--- SUPPLIED TEXT Enclosed Below ---
We enthusiastically support the use of our data, but please cite our work!
Global Ocean Health Index assessments require synthesizing highly heterogeneous information from nearly one hundred sources. Data from each source are formatted and used to calculate Index scores using freely available coding and version control software. One of our goals is to make all our data and methods available to anyone who wants to further explore our results or use the data for other projects. One exception to our policy of providing data is that we do not provide unaltered data obtained from other sources, you will need to go the original data sources, described in our data preparation files, to obtain those data.
Here we direct you to the data and methods from the global Ocean Health Index as well as other related projects.
Global OHI assessments
Download index scores, goal models, data, and methods from the most recent assessment. Assessments have been conducted annually since 2012.
--- End of Enclosed SUPPLIED TEXT ---
TO DO -> According to the Ocean Health Index text, why must someone who wants unaltered data from other sources go to the original data sources, and where are those sources described? Answer in one to three sentences.
--- DATASET EXCERPT Enclosed Below ---
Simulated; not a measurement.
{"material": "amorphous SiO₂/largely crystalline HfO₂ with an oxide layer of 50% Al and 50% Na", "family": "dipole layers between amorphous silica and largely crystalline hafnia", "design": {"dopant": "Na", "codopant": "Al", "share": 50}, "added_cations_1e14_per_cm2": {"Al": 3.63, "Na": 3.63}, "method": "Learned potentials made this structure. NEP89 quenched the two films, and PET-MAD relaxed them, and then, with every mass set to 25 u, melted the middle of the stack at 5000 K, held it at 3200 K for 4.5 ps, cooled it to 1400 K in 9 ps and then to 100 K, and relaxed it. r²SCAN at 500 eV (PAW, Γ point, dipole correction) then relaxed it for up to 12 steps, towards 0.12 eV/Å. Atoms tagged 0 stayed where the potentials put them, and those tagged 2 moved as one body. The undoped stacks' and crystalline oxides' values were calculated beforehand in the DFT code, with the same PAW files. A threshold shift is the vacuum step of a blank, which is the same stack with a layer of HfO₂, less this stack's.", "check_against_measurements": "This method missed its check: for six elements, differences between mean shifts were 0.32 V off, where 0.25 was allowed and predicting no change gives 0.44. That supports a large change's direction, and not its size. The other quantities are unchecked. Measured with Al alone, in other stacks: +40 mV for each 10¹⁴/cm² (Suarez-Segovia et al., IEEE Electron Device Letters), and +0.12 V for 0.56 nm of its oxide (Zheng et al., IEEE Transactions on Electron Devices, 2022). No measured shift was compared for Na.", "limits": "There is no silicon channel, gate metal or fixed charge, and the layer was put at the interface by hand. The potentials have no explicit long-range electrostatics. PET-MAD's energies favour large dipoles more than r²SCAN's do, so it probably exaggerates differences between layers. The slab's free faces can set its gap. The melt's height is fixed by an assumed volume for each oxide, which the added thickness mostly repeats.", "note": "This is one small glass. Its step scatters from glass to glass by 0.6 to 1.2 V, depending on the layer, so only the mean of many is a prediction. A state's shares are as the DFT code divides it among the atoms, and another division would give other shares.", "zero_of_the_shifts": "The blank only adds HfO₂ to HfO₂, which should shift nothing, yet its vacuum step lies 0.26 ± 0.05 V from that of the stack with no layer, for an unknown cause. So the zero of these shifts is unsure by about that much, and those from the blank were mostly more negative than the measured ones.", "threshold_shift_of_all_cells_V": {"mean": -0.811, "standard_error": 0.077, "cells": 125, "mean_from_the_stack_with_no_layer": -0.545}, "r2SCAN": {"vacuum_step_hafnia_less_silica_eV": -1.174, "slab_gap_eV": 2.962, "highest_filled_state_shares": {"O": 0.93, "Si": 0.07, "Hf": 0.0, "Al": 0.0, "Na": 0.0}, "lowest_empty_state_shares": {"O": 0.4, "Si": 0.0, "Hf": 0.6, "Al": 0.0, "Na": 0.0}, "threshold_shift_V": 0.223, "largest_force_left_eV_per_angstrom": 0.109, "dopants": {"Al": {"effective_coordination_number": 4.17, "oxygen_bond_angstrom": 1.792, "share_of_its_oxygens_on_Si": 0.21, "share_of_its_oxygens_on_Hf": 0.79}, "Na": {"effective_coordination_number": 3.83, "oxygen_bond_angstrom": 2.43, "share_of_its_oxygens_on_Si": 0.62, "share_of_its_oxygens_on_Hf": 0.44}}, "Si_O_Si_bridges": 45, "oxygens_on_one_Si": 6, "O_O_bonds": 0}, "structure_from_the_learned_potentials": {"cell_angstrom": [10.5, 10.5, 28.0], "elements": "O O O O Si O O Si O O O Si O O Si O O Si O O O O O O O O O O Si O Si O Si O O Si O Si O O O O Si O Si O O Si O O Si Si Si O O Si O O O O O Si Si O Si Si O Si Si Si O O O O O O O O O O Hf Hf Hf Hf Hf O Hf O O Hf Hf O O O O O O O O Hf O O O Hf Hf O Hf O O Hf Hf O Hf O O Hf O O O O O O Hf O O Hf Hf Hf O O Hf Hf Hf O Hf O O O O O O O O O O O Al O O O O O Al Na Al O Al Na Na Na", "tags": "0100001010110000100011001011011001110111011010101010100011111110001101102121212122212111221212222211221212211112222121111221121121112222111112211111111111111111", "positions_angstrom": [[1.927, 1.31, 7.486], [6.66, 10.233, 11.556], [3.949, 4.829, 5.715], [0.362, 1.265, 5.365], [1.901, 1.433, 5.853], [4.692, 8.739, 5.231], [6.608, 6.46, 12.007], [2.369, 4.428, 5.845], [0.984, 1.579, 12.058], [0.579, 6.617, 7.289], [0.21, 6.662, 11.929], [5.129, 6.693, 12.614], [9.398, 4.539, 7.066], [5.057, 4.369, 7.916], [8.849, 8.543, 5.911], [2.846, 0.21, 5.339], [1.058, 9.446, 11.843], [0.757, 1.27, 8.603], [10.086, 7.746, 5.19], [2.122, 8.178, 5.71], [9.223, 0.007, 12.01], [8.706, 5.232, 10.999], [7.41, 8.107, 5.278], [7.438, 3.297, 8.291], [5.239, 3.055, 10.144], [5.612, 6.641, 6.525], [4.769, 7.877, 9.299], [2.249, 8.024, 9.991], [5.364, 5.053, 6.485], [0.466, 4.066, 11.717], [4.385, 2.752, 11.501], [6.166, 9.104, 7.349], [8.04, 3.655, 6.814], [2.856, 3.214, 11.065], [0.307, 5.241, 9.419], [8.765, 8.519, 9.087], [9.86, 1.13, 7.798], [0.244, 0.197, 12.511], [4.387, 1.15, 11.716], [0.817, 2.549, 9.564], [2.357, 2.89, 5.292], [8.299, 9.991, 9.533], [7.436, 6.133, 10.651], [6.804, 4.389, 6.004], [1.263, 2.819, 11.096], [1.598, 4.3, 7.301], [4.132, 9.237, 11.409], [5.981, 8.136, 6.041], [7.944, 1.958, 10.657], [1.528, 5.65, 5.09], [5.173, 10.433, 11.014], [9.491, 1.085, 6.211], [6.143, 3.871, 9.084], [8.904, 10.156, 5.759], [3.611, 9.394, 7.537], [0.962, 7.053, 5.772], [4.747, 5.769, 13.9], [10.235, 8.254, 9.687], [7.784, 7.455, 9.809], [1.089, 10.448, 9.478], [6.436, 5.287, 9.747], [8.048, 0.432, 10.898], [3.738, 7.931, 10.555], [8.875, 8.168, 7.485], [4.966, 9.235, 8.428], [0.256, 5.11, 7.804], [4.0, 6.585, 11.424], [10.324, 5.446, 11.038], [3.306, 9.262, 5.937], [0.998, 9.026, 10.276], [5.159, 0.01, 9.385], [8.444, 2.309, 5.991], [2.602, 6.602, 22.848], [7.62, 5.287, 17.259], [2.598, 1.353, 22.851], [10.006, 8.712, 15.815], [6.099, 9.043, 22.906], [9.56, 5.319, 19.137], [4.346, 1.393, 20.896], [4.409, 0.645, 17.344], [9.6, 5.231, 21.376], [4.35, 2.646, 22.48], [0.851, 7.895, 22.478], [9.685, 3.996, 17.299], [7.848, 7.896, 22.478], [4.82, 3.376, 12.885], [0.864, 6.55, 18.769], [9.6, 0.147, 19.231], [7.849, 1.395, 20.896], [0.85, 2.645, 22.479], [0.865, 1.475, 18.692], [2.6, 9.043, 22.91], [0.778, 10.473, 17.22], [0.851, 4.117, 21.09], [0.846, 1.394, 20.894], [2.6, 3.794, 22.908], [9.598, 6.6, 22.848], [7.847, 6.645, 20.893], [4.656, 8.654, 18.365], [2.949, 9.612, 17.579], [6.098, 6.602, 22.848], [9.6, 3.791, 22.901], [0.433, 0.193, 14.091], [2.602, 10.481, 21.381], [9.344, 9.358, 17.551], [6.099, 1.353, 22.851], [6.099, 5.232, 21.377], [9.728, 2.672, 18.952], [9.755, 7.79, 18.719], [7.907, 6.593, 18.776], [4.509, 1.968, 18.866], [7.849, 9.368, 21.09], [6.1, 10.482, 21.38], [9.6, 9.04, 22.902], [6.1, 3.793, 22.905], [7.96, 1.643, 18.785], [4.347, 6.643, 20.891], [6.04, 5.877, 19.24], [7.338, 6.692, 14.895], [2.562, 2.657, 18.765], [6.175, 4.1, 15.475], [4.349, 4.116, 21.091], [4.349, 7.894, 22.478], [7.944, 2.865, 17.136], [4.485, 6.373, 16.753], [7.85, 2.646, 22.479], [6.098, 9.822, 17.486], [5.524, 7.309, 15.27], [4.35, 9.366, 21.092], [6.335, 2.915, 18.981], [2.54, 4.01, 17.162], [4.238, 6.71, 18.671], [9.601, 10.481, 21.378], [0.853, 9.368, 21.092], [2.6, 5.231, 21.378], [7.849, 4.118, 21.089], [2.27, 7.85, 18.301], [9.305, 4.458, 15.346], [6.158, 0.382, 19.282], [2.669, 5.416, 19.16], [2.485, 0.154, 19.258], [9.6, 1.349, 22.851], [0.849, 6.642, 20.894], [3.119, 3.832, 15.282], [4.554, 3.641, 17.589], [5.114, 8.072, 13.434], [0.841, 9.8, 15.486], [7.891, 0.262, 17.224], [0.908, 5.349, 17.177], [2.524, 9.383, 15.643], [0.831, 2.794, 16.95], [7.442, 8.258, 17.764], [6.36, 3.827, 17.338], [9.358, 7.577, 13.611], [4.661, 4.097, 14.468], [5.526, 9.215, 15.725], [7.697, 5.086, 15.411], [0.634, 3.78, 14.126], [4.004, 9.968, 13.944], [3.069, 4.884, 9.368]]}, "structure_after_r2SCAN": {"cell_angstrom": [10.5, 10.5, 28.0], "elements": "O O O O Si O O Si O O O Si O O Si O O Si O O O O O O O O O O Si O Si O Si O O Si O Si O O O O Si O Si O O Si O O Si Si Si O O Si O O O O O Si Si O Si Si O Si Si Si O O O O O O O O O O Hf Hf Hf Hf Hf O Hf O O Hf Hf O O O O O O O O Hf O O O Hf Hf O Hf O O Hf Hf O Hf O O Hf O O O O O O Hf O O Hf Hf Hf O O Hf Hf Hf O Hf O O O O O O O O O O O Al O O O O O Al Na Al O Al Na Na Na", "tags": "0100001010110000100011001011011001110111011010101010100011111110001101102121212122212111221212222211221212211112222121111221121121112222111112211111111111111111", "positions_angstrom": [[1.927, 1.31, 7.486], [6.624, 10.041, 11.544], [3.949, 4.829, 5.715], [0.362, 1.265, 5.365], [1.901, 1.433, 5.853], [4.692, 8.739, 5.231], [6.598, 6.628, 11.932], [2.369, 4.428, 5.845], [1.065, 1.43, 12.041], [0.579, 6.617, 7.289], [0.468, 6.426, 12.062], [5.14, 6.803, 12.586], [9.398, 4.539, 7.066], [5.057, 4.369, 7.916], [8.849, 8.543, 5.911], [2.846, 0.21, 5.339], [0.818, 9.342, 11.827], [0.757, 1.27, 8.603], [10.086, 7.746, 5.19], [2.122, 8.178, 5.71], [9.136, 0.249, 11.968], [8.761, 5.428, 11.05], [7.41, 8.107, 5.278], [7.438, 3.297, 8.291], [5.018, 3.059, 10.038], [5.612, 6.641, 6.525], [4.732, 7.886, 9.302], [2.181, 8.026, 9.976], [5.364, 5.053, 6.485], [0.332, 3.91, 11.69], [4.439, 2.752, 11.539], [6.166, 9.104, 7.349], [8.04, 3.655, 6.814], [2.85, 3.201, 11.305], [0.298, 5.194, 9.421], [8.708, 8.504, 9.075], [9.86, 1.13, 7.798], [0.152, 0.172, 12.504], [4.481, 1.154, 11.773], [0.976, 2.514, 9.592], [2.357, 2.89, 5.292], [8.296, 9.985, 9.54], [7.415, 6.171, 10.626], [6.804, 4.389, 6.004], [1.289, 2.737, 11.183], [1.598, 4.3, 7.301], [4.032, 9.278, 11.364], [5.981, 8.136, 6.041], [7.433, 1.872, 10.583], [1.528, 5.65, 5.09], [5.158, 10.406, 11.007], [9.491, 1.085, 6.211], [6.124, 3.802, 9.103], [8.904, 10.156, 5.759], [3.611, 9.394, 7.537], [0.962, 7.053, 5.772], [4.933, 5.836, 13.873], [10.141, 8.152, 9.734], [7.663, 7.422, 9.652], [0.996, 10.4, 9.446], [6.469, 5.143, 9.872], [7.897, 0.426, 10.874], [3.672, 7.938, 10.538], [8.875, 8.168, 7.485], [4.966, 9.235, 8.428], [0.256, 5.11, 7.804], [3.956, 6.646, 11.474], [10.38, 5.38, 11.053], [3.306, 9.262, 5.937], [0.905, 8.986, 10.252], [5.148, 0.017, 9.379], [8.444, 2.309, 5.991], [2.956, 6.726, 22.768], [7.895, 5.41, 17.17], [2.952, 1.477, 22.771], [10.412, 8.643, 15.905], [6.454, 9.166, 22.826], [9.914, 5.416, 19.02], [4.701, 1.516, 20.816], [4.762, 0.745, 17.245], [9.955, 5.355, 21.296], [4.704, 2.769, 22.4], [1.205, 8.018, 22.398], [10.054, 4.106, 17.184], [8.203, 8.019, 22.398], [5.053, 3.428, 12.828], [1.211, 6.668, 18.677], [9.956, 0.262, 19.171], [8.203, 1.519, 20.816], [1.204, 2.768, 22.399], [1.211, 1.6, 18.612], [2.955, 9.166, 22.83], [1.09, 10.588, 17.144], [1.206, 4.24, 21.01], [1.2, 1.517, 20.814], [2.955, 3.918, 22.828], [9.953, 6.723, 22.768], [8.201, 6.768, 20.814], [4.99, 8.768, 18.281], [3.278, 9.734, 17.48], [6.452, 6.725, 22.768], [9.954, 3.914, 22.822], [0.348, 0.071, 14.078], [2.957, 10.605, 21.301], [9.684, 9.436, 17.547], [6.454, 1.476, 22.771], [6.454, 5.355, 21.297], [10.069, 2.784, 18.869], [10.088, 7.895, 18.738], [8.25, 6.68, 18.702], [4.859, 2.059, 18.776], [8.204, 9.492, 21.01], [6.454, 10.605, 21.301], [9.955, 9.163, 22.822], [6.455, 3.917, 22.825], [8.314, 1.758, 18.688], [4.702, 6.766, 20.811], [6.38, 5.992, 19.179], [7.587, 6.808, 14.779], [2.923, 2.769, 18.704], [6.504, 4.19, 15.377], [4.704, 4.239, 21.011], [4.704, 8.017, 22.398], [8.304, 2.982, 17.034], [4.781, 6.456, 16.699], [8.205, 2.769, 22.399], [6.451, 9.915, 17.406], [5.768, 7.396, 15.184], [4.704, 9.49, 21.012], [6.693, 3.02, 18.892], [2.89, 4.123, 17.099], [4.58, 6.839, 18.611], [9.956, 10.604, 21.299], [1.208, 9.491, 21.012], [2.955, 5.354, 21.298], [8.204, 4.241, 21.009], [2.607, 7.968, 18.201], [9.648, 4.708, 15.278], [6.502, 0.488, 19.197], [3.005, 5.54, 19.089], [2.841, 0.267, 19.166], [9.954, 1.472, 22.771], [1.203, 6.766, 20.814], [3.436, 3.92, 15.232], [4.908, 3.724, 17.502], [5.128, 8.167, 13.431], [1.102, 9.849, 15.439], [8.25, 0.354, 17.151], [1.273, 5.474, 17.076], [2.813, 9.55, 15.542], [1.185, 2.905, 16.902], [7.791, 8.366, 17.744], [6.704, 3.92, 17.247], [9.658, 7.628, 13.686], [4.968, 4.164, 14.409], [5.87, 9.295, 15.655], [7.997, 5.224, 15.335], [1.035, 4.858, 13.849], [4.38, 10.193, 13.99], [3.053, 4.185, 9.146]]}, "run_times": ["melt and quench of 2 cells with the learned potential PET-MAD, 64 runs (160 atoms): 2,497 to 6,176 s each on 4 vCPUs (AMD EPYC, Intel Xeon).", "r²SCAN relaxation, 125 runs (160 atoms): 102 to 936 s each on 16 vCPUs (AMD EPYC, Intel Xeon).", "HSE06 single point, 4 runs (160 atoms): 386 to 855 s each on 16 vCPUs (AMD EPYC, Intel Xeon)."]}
--- End of Enclosed DATASET EXCERPT ---
FINAL ANSWER -> The policy of providing data has one exception: unaltered data obtained from other sources are not provided, so anyone who wants them has to go to the original data sources. Those sources are described in the data preparation files.